US revokes visa of International Criminal Court chief prosecutor
US authorities revoked International Criminal Court chief prosecutor Fatou Bensouda’s entry visa to the United States, her office and the US State Department confirmed Friday.
“It is our understanding that should not have an impact on the Prosecutor’s travel to the US to meet her obligations to the UN, including regular briefings before the UN Security Council,” her office said in a statement.
“The Office of the Prosecutor has an independent and impartial mandate under the Rome Statute of the ICC. The Prosecutor and her Office will continue to undertake that statutory duty with utmost commitment and professionalism, without fear or favor,” it said.
A State Department spokesperson reiterated that the US would “take the necessary steps to protect its sovereignty and to protect our people from unjust investigation and prosecution by the International Criminal Court (ICC).”
UN Spokesperson Stéphane Dujarric said Friday that they “expect the United States to live up to the agreement to allow for the travel of ICC staff members to do their work at the United Nations.”
The State Department spokesperson said the US will implement the visa restrictions “consistent with applicable law, including the UN Headquarters Agreement.”
“Under these measures, we will not interfere with travel to the UN for official UN purposes,” they said.
Secretary of State Mike Pompeo announced in mid-March that the US would revoke or deny visas to ICC personnel — a move meant to deter a potential investigation by the Hague-based judicial body into alleged war crimes and crimes against humanity committed by US troops in Afghanistan.
Pompeo said the restrictions apply to “persons who take or have taken action to request or further such an investigation.”
Pompeo also warned about potential economic sanctions “if the ICC does not change its course.”
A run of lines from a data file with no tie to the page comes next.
DFT results

formula	space group	system	functional	remark	result	observed
Th2S3-type O3Ti2	-	-	r²SCAN+U	-	elastic compliance constant s11 at T = 0 K 2.69 1/TPa; elastic compliance constant s22 at T = 0 K 3.10 1/TPa; elastic compliance constant s33 at T = 0 K 3.58 1/TPa; elastic compliance constant s12 at T = 0 K -0.24 1/TPa; elastic compliance constant s13 at T = 0 K -1.05 1/TPa; elastic compliance constant s23 at T = 0 K -0.90 1/TPa	-
9R-BaO3Si	-	conduction-band electrons	HSE06 + SOC	-	largest ratio of power factor to scattering time at 300 K 2.8 ×10¹⁰ W/(m K² s); largest ratio of power factor to scattering time at 600 K 8.1 ×10¹⁰ W/(m K² s); largest ratio of power factor to scattering time at 900 K 15 ×10¹⁰ W/(m K² s)	-
CF2Y2	#164	conduction-band electrons	r²SCAN + SOC	-	largest ratio of power factor to scattering time at 300 K 12 ×10¹⁰ W/(m K² s); largest ratio of power factor to scattering time at 600 K 34 ×10¹⁰ W/(m K² s); largest ratio of power factor to scattering time at 900 K 61 ×10¹⁰ W/(m K² s)	-
Al2AsP	#115	-	r²SCAN + SOC	-	undoped thermopower at 900 K with ∇T along a -166 μV K⁻¹; undoped c-axis Seebeck coefficient at 900 K -390 μV K⁻¹	-
FeNbTe2	#53	-	r²SCAN+rVV10	-	density of states at the Fermi energy including spin-orbit interaction 0.39 per eV per atom	-
Al2CO	#122	-	r2SCAN meta-GGA	-	heat capacity per unit mass at constant volume and 298 K 0.799 J g⁻¹ K⁻¹	-
La2O3	#167	conduction-band electrons	HSE06 + SOC	-	Seebeck coefficient (1e+18 cm⁻³ doping, 300 K) -420 μV K⁻¹; Seebeck coefficient (1e+19 cm⁻³ doping, 300 K) -228 μV K⁻¹; Seebeck coefficient (1e+20 cm⁻³ doping, 300 K) -79 μV K⁻¹; Seebeck coefficient (1e+21 cm⁻³ doping, 300 K) -49 μV K⁻¹	-
CLa2N6Si4	#62	conduction-band electrons	HSE06 + SOC	-	largest ratio of power factor to scattering time at 300 K 6.5 ×10¹⁰ W/(m K² s); largest ratio of power factor to scattering time at 600 K 16 ×10¹⁰ W/(m K² s); largest ratio of power factor to scattering time at 900 K 23 ×10¹⁰ W/(m K² s)	-
O5SnSrV	#15	-	r²SCAN+U and HSE06	-	high-frequency dielectric constant 3.80; ionic permittivity 11.7; refractive index (RI) 1.95; birefringence magnitude 0.121; sub-bandgap reflectance 0.104; optical polarizability 12.7 Å³ per formula unit	-
BO4SrY	#62	-	r2SCAN meta-GGA	-	1D u_rms(Sr) at 298 K 0.079 Å; 1D u_rms(Y) at 298 K 0.072 Å; 1D u_rms(B) at 298 K 0.077 Å; 1D u_rms(O) at 298 K 0.090 Å	-
TiS	P-6m2	at 600 K	r2SCAN meta-GGA	-	median mean free path (MFP) of heat-conducting phonons 27 nm; median phonon group velocity (heat-carrying modes) 4.2 km/s; median relaxation time τ of the heat carriers 6.1 ps	-
Mg4Nb2O9	P-3c1	holes	HSE06 + SOC	-	Seebeck coefficient (1e+18 cm⁻³ doping, 900 K) 827 μV K⁻¹; Seebeck coefficient (1e+19 cm⁻³ doping, 900 K) 629 μV K⁻¹; Seebeck coefficient (1e+20 cm⁻³ doping, 900 K) 431 μV K⁻¹; Seebeck coefficient (1e+21 cm⁻³ doping, 900 K) 233 μV K⁻¹	-
CFKMnO3	#188	-	r²SCAN+U	-	rms vibrational amplitude of oxygen in the c direction at 298 K 0.158 Å; square root of the mean-square displacement (MSD) of O along an axis normal to c at 298 K 0.115 Å; rms vibrational amplitude of fluorine in the c direction at 298 K 0.093 Å; square root of the mean-square displacement (MSD) of F along an axis normal to c at 298 K 0.204 Å	-
full-Heusler AuBa2Sb	-	at 300 K	r²SCAN+rVV10	-	frequency at 50% cumulative lattice thermal conductivity 49 1/cm; frequency at 90% cumulative lattice thermal conductivity 96 1/cm	-
Al5C3N	#194	at 600 K	r2SCAN meta-GGA	-	median mean free path (MFP) of heat-conducting phonons 6.9 nm; median phonon group velocity (heat-carrying modes) 5.1 km/s; median relaxation time τ of the heat carriers 1.5 ps	-
3R-S2W	-	at 600 K	r²SCAN+rVV10	-	median mean free path (MFP) of heat-conducting phonons 150 nm; median phonon group velocity (heat-carrying modes) 2.9 km/s; median relaxation time τ of the heat carriers 31 ps	-
HfMoO6Sr2	#14	-	r²SCAN+U	-	square root of the a-axis mean-square displacement of Mo at 298 K 0.052 Å; √⟨u_b²⟩ of Mo at 298 K 0.052 Å; rms vibrational amplitude of molybdenum in the c direction at 298 K 0.053 Å; square root of the a-axis mean-square displacement of O at 298 K 0.084 Å; √⟨u_b²⟩ of O at 298 K 0.090 Å; rms vibrational amplitude of oxygen in the c direction at 298 K 0.086 Å	-
O6SbScV	#15	at 600 K	r²SCAN+U	-	lattice contribution to the thermal conductivity along a within one grain of size 100 nm 3.1 W/m·K; b-axis lattice thermal conductivity of a single 100 nm grain 2.7 W/m·K; intragranular κ_lat along the c axis (grain size 100 nm) 2.3 W/m·K	-
As3Ga4N	#215	hole carriers	r²SCAN + SOC	The undoped crystal's own electrons and holes change the coefficient by 10 μV/K or more up to 10²¹ per cm³ at 300 K, up to 10²¹ at 600 K and up to 10²¹ at 900 K, and the second set's often at heavier doping and lower temperature too. Those values hang on the overlap, and on giving electrons and holes the same relaxation time. r2SCAN can close a real gap. HSE06 gives these bands no gap	Seebeck coefficient (1e+18 cm⁻³ doping, 300 K) 11 μV K⁻¹; Seebeck coefficient (1e+19 cm⁻³ doping, 300 K) 13 μV K⁻¹; Seebeck coefficient (1e+20 cm⁻³ doping, 300 K) 24 μV K⁻¹; Seebeck coefficient (1e+21 cm⁻³ doping, 300 K) 56 μV K⁻¹	-
beta-SSn	#63	-	HSE06 + SOC	-	c-axis electrical conductivity per relaxation time σ/τ of the undoped material at 300 K 5.5e-05 ×10¹⁸ per Ω m s; c-axis electrical conductivity per relaxation time σ/τ of the undoped material at 600 K 0.030 ×10¹⁸ per Ω m s; c-axis electrical conductivity per relaxation time σ/τ of the undoped material at 900 K 0.32 ×10¹⁸ per Ω m s	-
O3W	#14	-	r2SCAN meta-GGA	-	main Raman peak position 61 1/cm; percentage share of the strongest Raman line in the spectrum's area 16; absolute Raman scattering efficiency of the strongest line 3900 ×10⁻⁹ per cm per sr; Raman efficiency (total) 24000 ×10⁻⁹ per cm per sr; ⟨ε_∞⟩ 5.35	O3W (phase not stated): electronic permittivity 5 (298 K, evaporated film)
alpha-B3O6Sm	-	hole carriers	r²SCAN + SOC	-	Seebeck coefficient (1e+18 cm⁻³ doping, 900 K) 793 μV K⁻¹; Seebeck coefficient (1e+19 cm⁻³ doping, 900 K) 594 μV K⁻¹; Seebeck coefficient (1e+20 cm⁻³ doping, 900 K) 396 μV K⁻¹; Seebeck coefficient (1e+21 cm⁻³ doping, 900 K) 203 μV K⁻¹	-
Eu2H3Br	P-3m1	-	r2SCAN meta-GGA	without LO-TO splitting	maximum zone-center phonon frequency (no LO-TO splitting) 1043 1/cm	-
Ba3P14	#14	hole carriers	r²SCAN + SOC	-	Seebeck coefficient (1e+18 cm⁻³ doping, 900 K) 760 μV K⁻¹; Seebeck coefficient (1e+19 cm⁻³ doping, 900 K) 562 μV K⁻¹; Seebeck coefficient (1e+20 cm⁻³ doping, 900 K) 364 μV K⁻¹; Seebeck coefficient (1e+21 cm⁻³ doping, 900 K) 171 μV K⁻¹	-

The US is not a member of the ICC.
In November 2017, Bensouda sought authorization to open an investigation into crimes connected to the conflict in Afghanistan. According to a statement from the time, Bensouda’s office “determined that there is a reasonable basis to believe” that members of the US armed forces and the CIA committed “war crimes.” The ICC has not yet made a decision on whether to authorize that investigation.
Pompeo slammed the potential investigation an example of “politically motivated prosecutions of Americans.”
“The first and highest obligation of our government is to protect its citizens and this administration will carry out that duty,” Pompeo said at the time.
The secretary of state also warned in March that “these visa restrictions may also be used to deter ICC efforts to pursed allied personnel including Israelis without allies’ consent.” The Palestinians have asked the ICC to investigate Israel for alleged human rights abuses.